Schaupp's name appears on wooden slats inside walls and ceiling of the original part of the building. These were apparently taken from shipping crates. A shipping label also appears on the side of a sheet metal sink which Schaupp seems to have constructed. Under the floor canvas of the kitchen and bedroom are copies of the San Francisco Examiner date January, 1913.

In this building much of the metal fabricating and repair work for the region was done. Some of the items made in the Tin Shop included stoves, stove pipes, stack robbers, safeties, flashing and other sheet work. Schaupp also did welding and fabricating as well as repair work for guns, wagons, trains and autos, necessary for the commerce and transportation of the area. Fred also kept the official weather records in 1917 and 1918. Schaupp's work is still extant on some of the older buildings in the area. Occasionally an old stack robber or copper pan with Schaupp's stamp on it will turn up.
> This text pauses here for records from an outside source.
These notes report only estimates from a machine-learned model of what the named methods would give, not calculations or measurements. Some random noise has been added.

For the Pt (111)/delafossite-structured PtCoO2 (01-12) stack with hydrogen at 7.7 atoms per nm² between the layers (remark: this method has passed no lab check, and failed one on pairs that react), the surrogate r2SCAN+rVV10 relaxed work of separation (impurity left on the energetically preferred surface) is about 1.4 J m⁻².
The interstitial trapping energy (energy before capture minus energy after, neutral charge states throughout) for nickel at an interstitial site bound to a vacancy with four Bi on neighbouring lattice sites in Ge, according to surrogate HSE06, is about 0.9 eV.
If you need the segregation energy (minimum dopant energy over interface sites minus its energy within the semiconductor) for the Ru_i defect at the interface between Nb2Se and Si (100) (remark: an idealized interface), surrogate r²SCAN gives -0.54 eV.
System: an interface holding 9.4e14 sulfur atoms per square centimetre between Ru (0001) and spinel-structured MgGa2O4 (001) (remark: this method failed a lab check: a work of adhesion's change between two substrates); functional: surrogate r2SCAN+rVV10; work of separation: about 0.7 J m⁻².
System: the Te–Li complex (Te_O–Li_i) in α-SnO (P4/nmm, tetragonal); functional: surrogate HSE06; binding energy for neutral defects (> 0 is attractive): about 0.1 eV.
For reference, the surrogate HSE06 binding energy (positive if they attract) (between neutral defects) for a substitutional Ta impurity at the Ti site complexed with Nb in an interstitial position (Ta_Ti–Nb_i) in rutile TiO2 is -0.02 eV.
Estimated binding energy of the complex (neutral pair from neutral constituents, energy cost of separating the pair) for P on S's site next to interstitial Sc in zinc-blende ZnS (F-43m) (surrogate HSE06): about 4.2 eV.
Modelling the Ru (0001)/MnP-structured IrSi (011) interface with 9.0 atoms of oxygen per square nanometre (remark: this method has passed no lab check, and failed one on pairs that react) with surrogate r2SCAN+rVV10, one finds that the relaxed work of separation (cost per unit area of detaching the film, with the impurity on the more favourable face) is 1.5 J m⁻².
Here the binding energy Eb for neutral pair from neutral constituents (energy cost of separating the pair) for a vacancy of O next to Re on La's site in hexagonal La2O3 (P-3m1) is given by surrogate HSE06 as 1.01 eV.
In the surrogate HSE06 description of a defect pair of a substitutional chlorine dopant and platinum in an interstitial position in diamond cubic silicon, the binding energy (positive if they attract) (between neutral defects) is 2.38 eV.
[surrogate r²SCAN] The segregation energy (energy change on moving the dopant from inside the semiconductor to its most stable interface site) for the Zr3In (relaxed from COD 1539279)/Si (100) interface with a single phosphorus atom replacing Si (remark: an idealized interface) is -1.2 eV.
Result for the Pt3Sn (111)-on-rutile-structured MgF2 (101) interface carrying fluorine at a dose of 6.9e14 cm^-2 (remark: this method failed a lab check: a work of adhesion's change between two substrates), surrogate r2SCAN+rVV10 level, relaxed film-substrate work of separation: 1.2 J m⁻².
In this work, the work of separation (relaxed, with the impurity staying on whichever surface gives the lower energy) for an interface holding 9.9 sulfur atoms per square nanometre between Ni (001) and ZrO2 (101) (tetragonal zirconia type) (remark: not checked against measurements) at the surrogate r²SCAN level is 0.0 J m⁻².
We report the surrogate r²SCAN interface segregation energy for the P_Si substitutional defect at the junction of ScPt3 (relaxed from COD 1523300) and Si (100) (remark: an idealized interface) as about -0.87 eV.
We consider an interstitial zirconium atom at the interface between Mg and Si (100) (remark: an idealized interface), for which the surrogate r²SCAN bulk-to-interface segregation energy is -1.5 eV.
For an interface holding nitrogen at a coverage of 0.67 ML between Al (111) and Hf-ended aluminium diboride-structured HfB2 (0001) (remark: this method has passed no lab check, and failed one on pairs that react), the separation energy per unit area (after relaxation, impurity kept on the side that minimizes the energy) expected from surrogate r2SCAN+rVV10 is 2.6 J m⁻².
Within surrogate r²SCAN, the best-site segregation energy (interface minus semiconductor interior) for an interface between Ir2Si and Ge (111) containing substitutional beryllium (remark: an idealized interface) comes to about -0.8 eV.
The surrogate HSE06 functional places the neutral-pair binding energy (positive when the pair is more stable than its separate neutral parts) for the nearest-neighbour configuration of tellurium occupying one S site and an extra gold atom on the monolayer in monolayer WS2 at about 0.29 eV.

Calculated results with some random noise added

- alpha-Ge, V_Ge-H_i complex: approximate HSE06 binding energy with the Fermi level at mid-gap 1.99 eV
- orthorhombic Si2N2O, Al_Si substitution next to a B atom occupying a Si site: approximate HSE06 equilibrium binding energy at the valence band's top 0.33 eV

Calculated results with some random noise added

crystal; space group; system; theory; remark; result
ZrO2; P21/c; silicon hopping via vacancies, monoclinic, on Zr's site, paired with a vacancy of Zr, charge -4; approximate HSE06; -; diffusion barrier (within the (0 1 -1) plane) 5.16 eV
zinc-blende CdTe; -; He interstitial in charge state 0; approximate HSE06; -; long-range migration barrier (in all three dimensions) 0.52 eV
SiC; P63mc; diffusing Fe interstitials [0], 4H, unpaired electrons: 2; approximate r2SCAN; -; migration barrier (within the (0 0 1) plane) 2.15 eV
TiO2; -; interstitial Fe atom with charge +3, rutile, unpaired electrons: 3; approximate HSE06; "The test that the top is a first-order saddle didn't settle; If the spin changes on the way, to 5 unpaired electrons, the barrier in r2SCAN could be as low as 0.20 eV; In HSE06 the form with 5 unpaired electrons is 0.30 eV lower, and its own barrier is 0.24 eV"; migration barrier (along [0 0 1]) 0.32 eV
Machine-learning estimates, not calculations

Calculations on a P_N substitution next to W in place of one Ga atom in wurtzite GaN with surrogate HSE06 yield a binding energy (positive if they attract) (P_N(0) + W_Ga(+3) → P_N–W_Ga(+3)) of 0.23 eV.
With ML-predicted HSE06, we obtain for S on the O sublattice and Te substituting for O side by side in α-Al2O3 (space group R-3c) a fixed-charge binding energy (q = +2) of 1.56 eV.
With ML-estimated HSE06, we obtain for Al substituting for Zr with W on the Zr sublattice as its nearest neighbour in monoclinic ZrO2 a binding energy of the pair in charge state +2 of 0.36 eV.
Calculations on a nearest-neighbor pair of an extra, interstitial Co atom and a C interstitial in bulk hexagonal BN with surrogate HSE06 yield a charge-neutral pair binding energy of 3.98 eV.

Calculated results with some random noise added

HfO2 (Pca21), La replacing a Hf atom next to Zr on the Hf site; approximate HSE06 (remark: the host may rearrange around La_Hf–Zr_Hf(+1); the host may rearrange around La_Hf(+1)); binding energy for La_Hf(+1) + Zr_Hf(0) → La_Hf–Zr_Hf(+1) -0.07 eV
h-BN (P63/mmc), complex of B at a N site and O on the N site; approximate HSE06; binding energy with pair and constituents neutral 2.81 eV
Surrogate-model predictions

Crystal & Method & Remark & Work of separation W$_{sep}$ [J m⁻²] \\
\hline
Pm-3m YZn(100) on Fm-3m TiC(100) & ML-predicted r2SCAN+rVV10 & - & 2.7 \\
tetragonal CoSn$_{2}$ (110)/rutile-type IrO$_{2}$ (100) interface & ML-predicted r2SCAN+rVV10 & - & 2.4 \\
tetragonal Ta$_{2}$B (001)/hexagonal Co (0001) interface & ML-predicted r2SCAN+rVV10 & - & 5.1 \\
body-centered cubic Mo (110)/orthorhombic Pd$_{7}$Se$_{4}$ (010) interface & ML-predicted r2SCAN+rVV10 & - & 3.4 \\
cubic BaNbO$_{3}$ (100)/orthorhombic perovskite BaTiO$_{3}$ (100) interface & ML-predicted r2SCAN+rVV10 & this method failed a lab check: work of separation & 3.1 \\
Ca(111) on MoB(110) (α-MoB structure) & ML-predicted r2SCAN+rVV10 & this method has passed no lab check, and failed one on pairs that react & 2.5 \\
orthorhombic Cs$_{2}$Se$_{3}$ (010)/double perovskite Ca$_{3}$WO$_{6}$ (001) interface & ML-predicted r2SCAN+rVV10 & - & 0.5 \\
cubic ZrIr$_{3}$ (100)/tetragonal ThOS (001) interface & ML-predicted r2SCAN+rVV10 & this method failed a lab check: work of separation & 2.9 \\
hexagonal Re (0001)/trigonal GeO$_{2}$ (10$\bar{1}$1) interface & ML-predicted r2SCAN+rVV10 & this method failed a lab check: work of separation & 2.8 \\
Fm-3m Au(100) on I41/amd CaCrO4(101) & ML-predicted r2SCAN+rVV10 & this method failed a lab check: work of separation & 0.6 \\
t-HfO$_{2}$ (100)/orthorhombic ZnGeN$_{2}$ (010) interface & ML-predicted r2SCAN+rVV10 & - & 1.6 \\
cubic FeNi$_{3}$ (111)/rhombohedral AlF$_{3}$ (10$\bar{1}$1) interface & ML-predicted r2SCAN+rVV10 & this method failed a lab check: work of separation & 1 \\
tetragonal Nb$_{3}$B$_{2}$ (100)/tetragonal SnO$_{2}$ (110) interface & ML-predicted r2SCAN+rVV10 & this method failed a lab check: work of separation & 3.2 \\
Fm-3m Cu(111) on I4/mcm Mo5Si3(110) & ML-predicted r2SCAN+rVV10 & - & 3.5 \\
tetragonal Ta$_{2}$Ni (110)/hexagonal Sr (10$\bar{1}$0) interface & ML-predicted r2SCAN+rVV10 & - & 2.3 \\
hexagonal Ti (0001)/PbFCl-type LaSF (001) interface & ML-predicted r2SCAN+rVV10 & this method failed a lab check: work of separation & 2.2 \\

Old Chitina Tin Shop Before Reconstruction
Photo by Art Koeninger

According to "old timers" from the area, the Schaupps were newly married when they moved to Chitina. Mrs. (Charity) Schaupp was a graduate of Stanford University. The Chitina Leader makes occasional reference to their social life. They had two daughters and a son while living in Chitina (Son Fred and daughter Katherine returned to visit Chitina in the late '80s, and Katherine returned again in 2004 at age 92.) When the economy slowed down in the twenties the Schaupps moved to Cordova for business purposes and to furnish their children with a secondary education.

The property and its equipment passed to O.A. Nelson, a railroad civil engineer and a major figure in Chitina's history. Nelson eventually obtained title to most of the town site and its buildings. Nelson's brother-in-law, Fred Kolkloff, a semiretired sheet metal worker, maintained the building and equipment for a number of years. In 1945 Nelson extended the building, which by then was being utilized for auto and diesel repair and for plumbing work. The heavier metalworking equipment was sold off in the fifties and the building was used principally for storage. After Nelson's death in the early sixties, the building declined seriously, changing hands several times. The present owner has warranty title to the property, as listed in Book 5, pages 584 & 585 of the Chitina Recording District.